Task to complete - Make an exact transcription of the data below.

Data block -
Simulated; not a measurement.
{"formula": "NiTe2", "space_group": "P-3m1", "property": "sound speeds, the Debye temperature, and rough estimates of the thermal conductivity", "method": {"name": "Christoffel's equation for sound, starting from the crystal as relaxed in PBE", "program": "dft", "run_in": "PBE", "by_quantity": ["Debye temperature, longitudinal speed of sound, transverse speed of sound: PBE, from the elastic constants"], "in_general": "The elastic constants, from strained cells in the ground state's own method, give the speeds and the Debye temperature. Cahill's model gives the conductivity of a glass, and Slack's formula a rough one for the crystal, with no scattering calculated and the anharmonicity guessed from Poisson's ratio. In our test on 51 measured crystals, with r²SCAN's elastic constants, Slack's was typically off by a factor of 2.6, either way. The ground state's own program gives the stresses. Our own scripts fit the elastic constants to them, and apply the published formulas.", "caveats": ["PBE has no long-range dispersion forces, so any speed that rests on contacts between neutral layers, chains or molecules is unsure."]}, "notes": ["PBE has no long-range dispersion forces, so any speed that rests on contacts between neutral layers, chains or molecules is unsure."], "values": {"longitudinal_sound_speed_of_a_polycrystal_in_km/s": 3.19, "shear_sound_speed_of_a_polycrystal_in_km/s": 1.7, "Debye_mean_of_the_sound_speeds_in_km/s": 1.81, "highest_sound_speed_in_any_direction_in_km/s": 3.96, "lowest_sound_speed_in_any_direction_in_km/s": 1.26, "acoustic_impedance_of_a_polycrystal_in_MRayl": 23.8, "Debye_temperature_from_the_elastic_constants_in_K": 189, "least_lattice_thermal_conductivity_at_300_K_by_Cahill's_model_in_W/(m_K)": 0.44, "lattice_thermal_conductivity_at_300_K_by_Slack's_formula_in_W/(m_K)": null}, "structure": {"cell": {"a": 3.892, "c": 5.332}, "sites": [["Ni", "1a", 0, 0, 0], ["Te", "2d", "1/3", "2/3", 0.2448]], "relaxed_in": "PBE", "starting_structure": "a measured one from the Crystallography Open Database"}, "notes_on_the_results": {"notes": ["Sound, from the elastic constants by the DFT code's PBE: in a polycrystal 3.19 km/s lengthwise and 1.70 in shear, from a bulk modulus of 47.0 GPa, a shear modulus of 21.6 GPa and a density of 7.45 g/cm³. Its acoustic impedance is 23.8 MRayl.", "The three waves' speeds in km/s are 3.95, 2.24 and 1.26 along a; 2.55, 1.31 and 1.31 along c. Over all directions they range from 1.26 to 3.96.", "Debye temperature: 189 K, from a mean speed of 1.81 km/s, which is over the single crystal's directions and weights the slowest waves most.", "Cahill's model gives 0.44 W/(m K) at 300 K for the conductivity that its lattice would have as a glass, which is roughly the least that it could have.", "In PBE it is a metal, whose electrons carry and scatter heat, so Slack's estimate is left out."]}, "run_times": {"this_calculation": ["PBE relaxation in a fixed cell for the elastic constants, 4 runs (3 atoms, 5,054 k-points): from 35 s (4 steps) to 99 s (6 steps) on 16 vCPUs, summing to 4.2 min."]}}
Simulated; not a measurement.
{"formula": "Rb2NaCoF6", "space_group": "Immm", "property": "refractive index and optical absorption", "method": {"name": "r²SCAN+U by independent particles, moved to HSE06's gap, without excitons, local fields, phonons or spin–orbit coupling", "program": "dft", "known_error": "We have no test on magnets, and in our tests on 54 other crystals with direct gaps over 1.2 eV, it missed the refractive index measured below the gap by 3% on average."}, "notes": ["In a magnet one shift for all transitions is crude, and those within an ion's own shell, which colour many such crystals, are missing.", "The onsets share the error of HSE06's gap. In our tests on 44 magnetic insulators of 3d metals, HSE06 missed the measured gap, mostly an edge of absorption, by 0.7 eV on average, and was usually too wide.", "The remaining notes are on the crystal's structure and ground state.", "In our tests on five chlorides and bromides, the gap in r²SCAN with a U was up to 1.5 eV too narrow. We have tested no fluoride, whose gap may be several eV too narrow.", "r²SCAN+U can choose the wrong magnetic order, or give one to a crystal that really has none.", "With a U, an order of the d orbitals can distort a crystal far more than it really does."], "caution": "Some of these results are doubtful; see the notes after them.", "structure": {"cell": {"a": 5.897, "b": 5.955, "c": 8.448}, "sites": [["Rb", "4i", 0, 0, 0.2508], ["Na", "2b", 0, 0.5, 0.5], ["Co", "2d", 0.5, 0, 0.5], ["F", "4j", 0.5, 0, 0.269], ["F", "8n", 0.2262, 0.2697, 0]], "relaxed_in": "r²SCAN+U (U = 2.3 eV on Co)", "starting_structure": "a calculated one from the Materials Project"}, "values": {"refractive_index_at_long_wavelengths": 1.5, "electronic_permittivity": 2.26, "refractive_index_at_589_nm": 1.52, "refractive_index_at_589_nm_by_polarisation": {"along a": 1.53, "along b": 1.52, "along c": 1.51}, "abbe_number": 44, "onset_of_direct_absorption_at_1_per_μm_eV": 5.02, "onset_above_band_gap_eV": 0.94, "onset_of_direct_absorption_at_10_per_μm_eV": 5.28, "direct_absorption_at_589_nm_per_μm": 0, "efficiency_of_an_ideal_solar_cell_0.5_μm_thick_by_direct_absorption_percent": 0.0}, "ground_state": {"method": "r²SCAN+U", "program": "dft", "energy_above_hull_meV_per_atom": 0, "magnetic_order": "antiferromagnetic"}, "notes_on_the_results": {"notes": ["Every transition is moved up by 1.60 eV, which makes the least direct gap 4.09 eV, as in HSE06. That is also its band gap.", "The transition across r²SCAN+U's least direct gap is forbidden or nearly so: its Kane energy 2|p|²/m is under 0.01 eV. No transition at that point up to 3.0 eV higher has a mean Kane energy of 1 eV.", "Direct absorption that is under 1 per μm, but can still matter in a thick piece, begins at the least direct gap of 4.09 eV.", "Some polarisation reaches 1 per μm at 4.55 eV, but from 4.65 to 4.98 eV none does, and only at 5.11 eV do they all. By axis, it is first reached at 4.98 eV along a, 5.09 eV along b and 4.55 eV along c. In between, the strongest absorption falls back to 0.03 per μm, at 4.84 eV.", "Up to 11 eV, the mean ε₂, smoothed, has peaks of 1.9 at 5.4 eV, 0.78 at 6.4 eV, 2.0 at 7.9 eV and 1.2 at 9.0 eV.", "A weaker band lies below the main absorption, and the onset at 1 per μm may be either's.", "The remaining notes are on the crystal's structure and ground state.", "The crystal's structure is within 0.1 Å of space group Fm-3m.", "The crystal's relaxation began in space group Fm-3m with 10 atoms in the primitive cell, and didn't keep that symmetry."]}, "run_times": {"this_property": ["HSE06 single point with band energies (20 atoms, 24 k-points, bands at 4 k-points, spin-polarised): 41 s on 16 vCPUs (AMD EPYC).", "r²SCAN+U single point with independent-particle optics, 2 runs (20 atoms, 150 k-points, spin-polarised): 36 s (1 k-point for the optics, 40 empty bands) and 6.5 min (73 empty bands) on 16 vCPUs (AMD EPYC).", "Together these used 2.1 vCPU-hours."]}}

Expected output -
Simulated; not a measurement.
{"formula": "NiTe2", "space_group": "P-3m1", "property": "sound speeds, the Debye temperature, and rough estimates of the thermal conductivity", "method": {"name": "Christoffel's equation for sound, starting from the crystal as relaxed in PBE", "program": "dft", "run_in": "PBE", "by_quantity": ["Debye temperature, longitudinal speed of sound, transverse speed of sound: PBE, from the elastic constants"], "in_general": "The elastic constants, from strained cells in the ground state's own method, give the speeds and the Debye temperature. Cahill's model gives the conductivity of a glass, and Slack's formula a rough one for the crystal, with no scattering calculated and the anharmonicity guessed from Poisson's ratio. In our test on 51 measured crystals, with r²SCAN's elastic constants, Slack's was typically off by a factor of 2.6, either way. The ground state's own program gives the stresses. Our own scripts fit the elastic constants to them, and apply the published formulas.", "caveats": ["PBE has no long-range dispersion forces, so any speed that rests on contacts between neutral layers, chains or molecules is unsure."]}, "notes": ["PBE has no long-range dispersion forces, so any speed that rests on contacts between neutral layers, chains or molecules is unsure."], "values": {"longitudinal_sound_speed_of_a_polycrystal_in_km/s": 3.19, "shear_sound_speed_of_a_polycrystal_in_km/s": 1.7, "Debye_mean_of_the_sound_speeds_in_km/s": 1.81, "highest_sound_speed_in_any_direction_in_km/s": 3.96, "lowest_sound_speed_in_any_direction_in_km/s": 1.26, "acoustic_impedance_of_a_polycrystal_in_MRayl": 23.8, "Debye_temperature_from_the_elastic_constants_in_K": 189, "least_lattice_thermal_conductivity_at_300_K_by_Cahill's_model_in_W/(m_K)": 0.44, "lattice_thermal_conductivity_at_300_K_by_Slack's_formula_in_W/(m_K)": null}, "structure": {"cell": {"a": 3.892, "c": 5.332}, "sites": [["Ni", "1a", 0, 0, 0], ["Te", "2d", "1/3", "2/3", 0.2448]], "relaxed_in": "PBE", "starting_structure": "a measured one from the Crystallography Open Database"}, "notes_on_the_results": {"notes": ["Sound, from the elastic constants by the DFT code's PBE: in a polycrystal 3.19 km/s lengthwise and 1.70 in shear, from a bulk modulus of 47.0 GPa, a shear modulus of 21.6 GPa and a density of 7.45 g/cm³. Its acoustic impedance is 23.8 MRayl.", "The three waves' speeds in km/s are 3.95, 2.24 and 1.26 along a; 2.55, 1.31 and 1.31 along c. Over all directions they range from 1.26 to 3.96.", "Debye temperature: 189 K, from a mean speed of 1.81 km/s, which is over the single crystal's directions and weights the slowest waves most.", "Cahill's model gives 0.44 W/(m K) at 300 K for the conductivity that its lattice would have as a glass, which is roughly the least that it could have.", "In PBE it is a metal, whose electrons carry and scatter heat, so Slack's estimate is left out."]}, "run_times": {"this_calculation": ["PBE relaxation in a fixed cell for the elastic constants, 4 runs (3 atoms, 5,054 k-points): from 35 s (4 steps) to 99 s (6 steps) on 16 vCPUs, summing to 4.2 min."]}}
Simulated; not a measurement.
{"formula": "Rb2NaCoF6", "space_group": "Immm", "property": "refractive index and optical absorption", "method": {"name": "r²SCAN+U by independent particles, moved to HSE06's gap, without excitons, local fields, phonons or spin–orbit coupling", "program": "dft", "known_error": "We have no test on magnets, and in our tests on 54 other crystals with direct gaps over 1.2 eV, it missed the refractive index measured below the gap by 3% on average."}, "notes": ["In a magnet one shift for all transitions is crude, and those within an ion's own shell, which colour many such crystals, are missing.", "The onsets share the error of HSE06's gap. In our tests on 44 magnetic insulators of 3d metals, HSE06 missed the measured gap, mostly an edge of absorption, by 0.7 eV on average, and was usually too wide.", "The remaining notes are on the crystal's structure and ground state.", "In our tests on five chlorides and bromides, the gap in r²SCAN with a U was up to 1.5 eV too narrow. We have tested no fluoride, whose gap may be several eV too narrow.", "r²SCAN+U can choose the wrong magnetic order, or give one to a crystal that really has none.", "With a U, an order of the d orbitals can distort a crystal far more than it really does."], "caution": "Some of these results are doubtful; see the notes after them.", "structure": {"cell": {"a": 5.897, "b": 5.955, "c": 8.448}, "sites": [["Rb", "4i", 0, 0, 0.2508], ["Na", "2b", 0, 0.5, 0.5], ["Co", "2d", 0.5, 0, 0.5], ["F", "4j", 0.5, 0, 0.269], ["F", "8n", 0.2262, 0.2697, 0]], "relaxed_in": "r²SCAN+U (U = 2.3 eV on Co)", "starting_structure": "a calculated one from the Materials Project"}, "values": {"refractive_index_at_long_wavelengths": 1.5, "electronic_permittivity": 2.26, "refractive_index_at_589_nm": 1.52, "refractive_index_at_589_nm_by_polarisation": {"along a": 1.53, "along b": 1.52, "along c": 1.51}, "abbe_number": 44, "onset_of_direct_absorption_at_1_per_μm_eV": 5.02, "onset_above_band_gap_eV": 0.94, "onset_of_direct_absorption_at_10_per_μm_eV": 5.28, "direct_absorption_at_589_nm_per_μm": 0, "efficiency_of_an_ideal_solar_cell_0.5_μm_thick_by_direct_absorption_percent": 0.0}, "ground_state": {"method": "r²SCAN+U", "program": "dft", "energy_above_hull_meV_per_atom": 0, "magnetic_order": "antiferromagnetic"}, "notes_on_the_results": {"notes": ["Every transition is moved up by 1.60 eV, which makes the least direct gap 4.09 eV, as in HSE06. That is also its band gap.", "The transition across r²SCAN+U's least direct gap is forbidden or nearly so: its Kane energy 2|p|²/m is under 0.01 eV. No transition at that point up to 3.0 eV higher has a mean Kane energy of 1 eV.", "Direct absorption that is under 1 per μm, but can still matter in a thick piece, begins at the least direct gap of 4.09 eV.", "Some polarisation reaches 1 per μm at 4.55 eV, but from 4.65 to 4.98 eV none does, and only at 5.11 eV do they all. By axis, it is first reached at 4.98 eV along a, 5.09 eV along b and 4.55 eV along c. In between, the strongest absorption falls back to 0.03 per μm, at 4.84 eV.", "Up to 11 eV, the mean ε₂, smoothed, has peaks of 1.9 at 5.4 eV, 0.78 at 6.4 eV, 2.0 at 7.9 eV and 1.2 at 9.0 eV.", "A weaker band lies below the main absorption, and the onset at 1 per μm may be either's.", "The remaining notes are on the crystal's structure and ground state.", "The crystal's structure is within 0.1 Å of space group Fm-3m.", "The crystal's relaxation began in space group Fm-3m with 10 atoms in the primitive cell, and didn't keep that symmetry."]}, "run_times": {"this_property": ["HSE06 single point with band energies (20 atoms, 24 k-points, bands at 4 k-points, spin-polarised): 41 s on 16 vCPUs (AMD EPYC).", "r²SCAN+U single point with independent-particle optics, 2 runs (20 atoms, 150 k-points, spin-polarised): 36 s (1 k-point for the optics, 40 empty bands) and 6.5 min (73 empty bands) on 16 vCPUs (AMD EPYC).", "Together these used 2.1 vCPU-hours."]}}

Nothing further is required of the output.